Set in 1939, fact-based comedy Moonlight and Magnolias follows Hollywood producer David O Selznick’s attempt to rejuvenate his career after production shuts down on Gone with the Wind. He manages to poach The Wizard of Oz director Victor Fleming and recruit writer Ben Hecht, and the three begin perhaps the most hectic week of their lives in the industry as they attempt to rescue the film.
Like most of Ayckbourn’s plays, How the Other Half Loves premiered in Scarborough, at the SJT’s predecessor The Library Theatre. It traces the consequences of an apparently innocuous lie told by protagonists Fiona and Bob, which involve their respective partners, Frank and Theresa, interpreting previous events in a drastically mistaken way and acting accordingly.
The programme also sees the return of the SJT’s Lunchtime Shows toward the end of the season. A production of Billy Elliott writer Lee Hall’s Spoonface Steinberg (17 – 25 July) is followed by a version of Caroline Gold’s Howard and Mimi (31 July – 28 August).

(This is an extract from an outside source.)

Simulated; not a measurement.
{"formula": "Na2HgGeS4", "space_group": "I-4", "property": "effective masses", "method": {"name": "r²SCAN+rVV10 without spin–orbit coupling or phonons, as the bare bands' conductivity masses, averaged over each edge's carriers at 300 K", "program": "The DFT code and BoltzTraP2 26.3.1", "known_error": "In our tests against HSE06 with spin–orbit coupling, r²SCAN's mean masses were 8% off for the electrons of 12 semiconductors and 13% off for the holes of nine, which were mostly too light."}, "notes": ["A carrier's mass is the harmonic mean over directions.", "The distance to the next band is the least at one k-point, among the states within 0.1 eV of the edge.", "The remaining notes are on the crystal's structure and ground state.", "The gap in r²SCAN+rVV10 is typically 20 to 30% too narrow, by our tests."], "values": {"electron_mass_mₑ": 0.33, "electron_density_of_states_mass_mₑ": 0.31, "effective_density_of_conduction_states_at_300_K_per_cm3": 4.4e+18, "conduction_bottom_at": "Γ", "distance_to_the_next_conduction_band_eV": 1.61, "hole_mass_mₑ": 2.0, "hole_masses_by_direction_mₑ": {"in the ab plane": 1.9, "along c": 2.3}, "hole_density_of_states_mass_mₑ": 3.2, "effective_density_of_valence_states_at_300_K_per_cm3": 1.5e+20, "valence_top_at": "Γ", "distance_to_the_next_valence_band_eV": 0.28}, "structure": {"cell": {"a": 6.429, "c": 9.467}, "sites": [["Na", "2a", 0, 0, 0], ["Na", "2c", 0, 0.5, 0.25], ["Hg", "2b", 0, 0, 0.5], ["Ge", "2d", 0, 0.5, 0.75], ["S", "8g", 0.2008, 0.2819, 0.6304]], "relaxed_in": "r²SCAN+rVV10", "starting_structure": "a calculated one, made by putting other elements into a structure from the Materials Project or the Crystallography Open Database and relaxing it with the learned potential PET-OMat"}, "ground_state": {"method": "r²SCAN+rVV10", "program": "dft", "energy_above_hull_meV_per_atom": 31, "magnetic_order": "none"}, "notes_on_the_results": {"notes": ["The remaining notes are on the crystal's structure and ground state.", "The crystal's relaxation began in space group C2 with 8 atoms in the primitive cell, and ended within 0.03 Å of the higher symmetry of space group I-4."]}, "run_times": {"this_property": ["r²SCAN+rVV10 single point with band energies, 5 runs (8 atoms, 48 k-points): from 4 s (bands at 92 k-points) to 24 s (bands at 301 k-points) on 16 vCPUs, summing to 70 s.", "BoltzTraP2, band interpolation and Boltzmann transport (8 atoms, 4 bands, 616 irreducible k-points): 8 s on 4 vCPUs (AMD EPYC).", "Together these used 19 vCPU-minutes."]}}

The former is a tale of life-affirming lessons learned by an autistic child, and was voted one of the top ten all time radio dramas by the Radio Times, while the latter examines how the cohabitation of a couple, Nick and Jane, affects their pets, a gregarious dog and a refined cat. It received the Best Play award in the 2009 Fringe Report Awards.

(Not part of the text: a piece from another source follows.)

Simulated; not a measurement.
{"material": "amorphous Si₀.₈Zn₀.₂O₁.₈ on 4H-SiC", "family": "amorphous insulators on GaN and silicon carbide", "design": {"channel": "4H-SiC", "host": "Si", "guest": "Zn", "share": 0.2, "nitrogen": 0}, "what": "one periodic stack of amorphous Si₀.₈Zn₀.₂O₁.₈ and 4H-SiC(0001), with two interfaces", "formula": "Zn8C120H24O84Si152", "method": "Quenched from the melt with the learned potential PET-MAD, and partly relaxed in r²SCAN with the channel's inner planes held. The barriers use this stack's line-up, HSE06 edges for the channel, and dielectric-dependent PBE0 edges for the vibrating glass. The channel is two mirrored halves, whose backs are capped with hydrogen and face each other across a gap.", "check_against_measurements": {"summary": "Barriers for holes were compared with 18 photoemission values from three groups, mostly of simple oxides on GaN. A change of insulator within one group's values was 0.63 eV off, against 1.03 eV for predicting no change, but among the metal oxides alone it was hardly better than predicting no change. Barriers for electrons failed the same check (1.6 eV off, no better than no change), and oxynitrides, the interface's own dipole and the other properties are unchecked.", "properties": {"barrier for holes": {"bar": "missed, with an error in a change of 0.63 eV, where 0.5 was allowed and predicting no change gives 1.03", "least_change_taken_as_resolved": "0.65 eV"}}, "failed": {"barrier for electrons": "an error in a change of 1.63 eV, against a bar of 0.50 and 1.60 for predicting no change"}}, "known_limit": "Against 12 measured cases on GaN and SiC, ten of this method's conduction edges were within about 0.8 eV, as often high as low. MgO's was about 3 eV too low, and that of an oxide of Al and Ti 1.5 eV too high. So a change in the barrier for electrons between insulators was no better than predicting none.", "caveats": ["By our own rule, a cell is partly crystallised if its cations' strongest Bragg peak is over half a perfect crystal's. Glassy ones have 0.15 to 0.4 of it, and some lie between.", "The hybrid's gaps of these glasses can miss those of real films by about 2 eV either way. Silica's is 9.9 eV against a measured 8.9 (Afanas'ev and Stesmans, 2000), and MgO's barriers on GaN are 2.3 eV for holes and 0.1 for electrons, against a measured 1.2 and 2.8 (Supardan and colleagues, 2019)."], "against_photoemission": "This very pair wasn't compared. In the check's SiO₂ on 4H-SiC, the insulator's conduction edge over the channel's valence edge is 0.13 eV above one group's measured value, and the barrier for holes is 0.88 eV above one group's measured value. This design may miss by another amount.", "quench_ps": 13.8, "partly_crystallised": false, "strongest_bragg_peak_of_the_cations": 0.217, "barriers_ev": {"electrons": 1.558, "holes": 3.586}, "r2scan_gap_at_one_k_point_ev": 2.245, "largest_force_left_ev_angstrom": 0.081, "structure_from_learned_potential": {"lattice_angstrom": [[9.228, 5.328, 0.0], [-9.228, 5.328, 0.0], [0.0, 0.0, 47.267]], "sites_fractional": [["Si", 0.0006, 0.5029, 0.5801], ["Si", 0.1693, 0.8295, 0.581], ["Si", 0.0011, 0.002, 0.5786], ["Si", 0.1696, 0.3363, 0.5787], ["Si", 0.3346, 0.6643, 0.5781], ["Si", 0.3309, 0.1642, 0.5811], ["Si", 0.4999, 0.4998, 0.5781], ["Si", 0.6688, 0.8352, 0.5796], ["Si", 0.5013, 0.0016, 0.579], ["Si", 0.6653, 0.33, 0.5797], ["Si", 0.8332, 0.6724, 0.58], ["Si", 0.8288, 0.1663, 0.5798], ["C", 0.1679, 0.6657, 0.566], ["C", 0.332, 0.9979, 0.5672], ["C",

There are to be two visiting shows alongside the company’s own productions. Hull Truck’s comedy Lucky Sods, John Godber’s comedy about a family of modest means that suddenly finds itself £2m wealthier directed by Nick Lane, plays between 11 and 16 May. The following month sees the arrival of Oxford Playhouse’s One Small Step (22 – 24 June), which reconstructs the pivotal events of the Space Race in a manner suitable for all ages.
Additionally, the SJT will maintain its convention of hosting a selection of concerts. The Summer programme includes performances by Oregon singer/songwriter Rachel Harrington (7 May); Hang virtuoso Manu Delago and his group (21 May); Ensemble 360, with its family-oriented show Giddy Goat for Music in the Round and performance of music by Beethoven and Welsh composer Huw Watkins (both 7 June, 3pm and 7.30pm respectively); Scarborough Spa Orchestra (25 June, 11am and 7.30pm); flamenco jazz guitarist Eduardo Niebla’s much-lauded trio (23 July); award-winning cabaret singer Barb Jungr and her backing band, with their show Tell it Like it Is (13 August); and psychedelic jazz outfit The James Taylor Quartet (27 August).